At any rate, it doesn’t sound like today’s 20 and 30 year old workers really need to worry about whether or not Social Security will be there for them – as long as politicians like Roy Blunt keep their hands off the program. Nevertheless, a 2010 Gallup poll showed that 76% of Americans between 18 and 34 do not believe that they will receive Social Security benefits when they retire.

Their misapprehension is not really surprising. Listen to Blunt spin the story about how Social Security will be all gone if we don’t hand the program over to folks like him to fix, folks who, like Rick Perry, think it’s unconstitutional, or, more likely in Blunt’s case, an affront to the sensibilities of their Wall Street cronies, and it’s easy to understand why young Americans are so skeptical about the future of their benefits. Since George Bush opened the war on Social Security with his call to privatization in 2005, we have been bombarded with talk of the coming Social Security crisis. Even Democrats like Claire McCaskill are glad to join in the chorus. In such circumstances, who wouldn’t believe that Social Security will soon be moribund?
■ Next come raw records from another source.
Task: estimate the ML model of a learned potential result for amorphous Si24.6Al8.5Mg2.5O64.4.
Answer: mass density (ρ) 2.3 g/cm^3

Q: What does ML-DFT (r2SCAN) give for CoY glass (atomic ratio Co:Y = 94:6) (remark: a learned potential made the glass)?
A: The mass density (ρ) is 8.4 g/cm^3.

Q: What does ML-DFT (r2SCAN) give for titanium bismuth telluride (Ti2BiTe) in R-3m, No. 166?
A: The E_form is -0.4 eV per atom.

Q: What does ML-DFT (r2SCAN) give for amorphous Si28.6Hf4Sr1O66.3 (remark: a learned potential made the glass)?
A: The DC dielectric constant is 5.0.

Q: What does ML-r2SCAN+rVV10 give for a neutral Se vacancy in Y2NiSnSe6 in P21/m (Se-rich)?
A: The formation enthalpy is 1.2 eV.

Q: What does ML-r2SCAN+rVV10 give for amorphous AsSe (atomic ratio As:Se = 47:53) (remark: a learned potential made the glass)?
A: The mass density (ρ) is 4.4 g/cm^3.

Q: What does ML-DFT (r2SCAN) give for a Ti3Rh5 contact to Si (111), with F segregation?
A: The interface energy E_int is -1.0 J m-2.

Task: estimate the ML-r2SCAN+rVV10 result for a neutral Ba vacancy in Cs2BaTiSe5 in P21 (Ba-rich).
Answer: formation enthalpy 6.2 eV

Q: What does an ML model of a dielectric-dependent hybrid with spin–orbit coupling give for a PbSnO3/PbZrO3 heterostructure, strained to CaHf0.25Sn0.75O3 (001) (remark: this method failed a lab check)?
A: The conduction-band offset (second layer minus the first layer) is 0.5 eV.

Q: What does ML-r2SCAN+rVV10 give for Li3TaSe4 in I-42m?
A: The compression modulus is 24 GPa.

Task: estimate the ML-r2SCAN with HSE06's shift result for amorphous Sn30.2In3.7O66 (remark: a learned potential made the glass; this method failed a lab check).
Answer: predicted Tauc gap energy ET 2.1 eV

Q: What does ML-r2SCAN+rVV10 give for the (100) facet of calcium indium gallium selenide (CaInGaSe4) in I-4, No. 82 (from the bulk band edges)?
A: The ionisation energy is 6.7 eV.

Task: estimate the ML-r2SCAN with HSE06 band edges result for substitutional gallium on the aluminum site (Ga_Al) in Al3 Os2 Ru3 Sb8 Sc3 in P-3, No. 147 (in the growth environment that most promotes this defect) (remark: further charges may be stable).
Answer: formation energy (EF = Eg/2) 0.0 eV

Q: What does ML-DFT (r2SCAN) give for amorphous Ti74Bi17Si9 oxide (remark: a learned potential made the glass)?
A: The DC dielectric constant is 27.

Q: What does ML-HSE06 with spin–orbit coupling give for Zn0.3125Cd0.6875Se/Hg0.1875Cd0.5Mg0.3125Se on Zn0.125Cd0.875Se(001) (remark: this method failed a lab check)?
A: The valence-band offset (first layer minus the second layer) is 0.1 eV.

Q: What does ML-DFT (r2SCAN) give for lanthanum yttrium tantalum oxide (LaYTa2O8) in P21/c, No. 14?
A: The conduction-band effective mass is 3 mₑ.

Task: estimate the ML-DFT (r2SCAN) result for La1 Sb3 Se6 (0001) in P6322, No. 182.
Answer: surface formation energy 0.1 J m-2

Task: estimate the ML-r2SCAN+rVV10 with HSE06 band edges result for Pbcm TlF(100) on P4mm PbTiO3(100).
Answer: valence-band offset (film minus the substrate) -0.5 eV

Task: estimate the ML-DFT (r2SCAN) result for titanium lead carbide (Ti3PbC2) in P63/mmc, No. 194.
Answer: modulus of elasticity in shear 105 GPa

Task: estimate the ML-r2SCAN+U result for La2AlCrO6 in I-4.
Answer: effective mass (holes) 5 mₑ

Task: estimate the ML-r2SCAN+rVV10 with HSE06 band edges result for a film of ZnSe2 (100) on Na2PtO2 (010).
Answer: valence-band offset (film minus the substrate) 0.1 eV

Task: estimate the ML-r2SCAN with HSE06 band edges result for an interstitial hydrogen atom (H_i) in In2 O6 Te1 in P321, No. 150 (in the growth environment that most promotes this defect) (remark: further charges may be stable).
Answer: formation energy (EF = Eg/2) -0.6 eV

Task: estimate the ML model of the study of adsorption in HSE06 (starting from r2SCAN's structures) result for the (11-20) facet of nickel calcium germanide (Ni6Ca7Ge7) in R3m, No. 160.
Answer: HSE06 adsorption energy of N -0.6 eV

Task: estimate the ML-r2SCAN+rVV10 with HSE06 band edges result for the PtTe–1L-PtSe2 interface (remark: this method failed a lab check).
Answer: n-type Schottky barrier 0.8 eV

Unfortunately, this particular story is not only false, but intellectually corrupt. Speaking of Perry’s Ponzi scheme allegation, Bernstein concludes that:

In my view, saying that Social Security is a deliberate fraud – a Ponzi scheme – is about as irresponsible as truther or birther conspiracy thinking.

As far as I’m concerned, misleading rhetoric and outright falsehoods about the status of Social Security is just as irresponsible – even without the simple-minded insinuation that it’s a conscious fraud – and ultimately far more pernicious.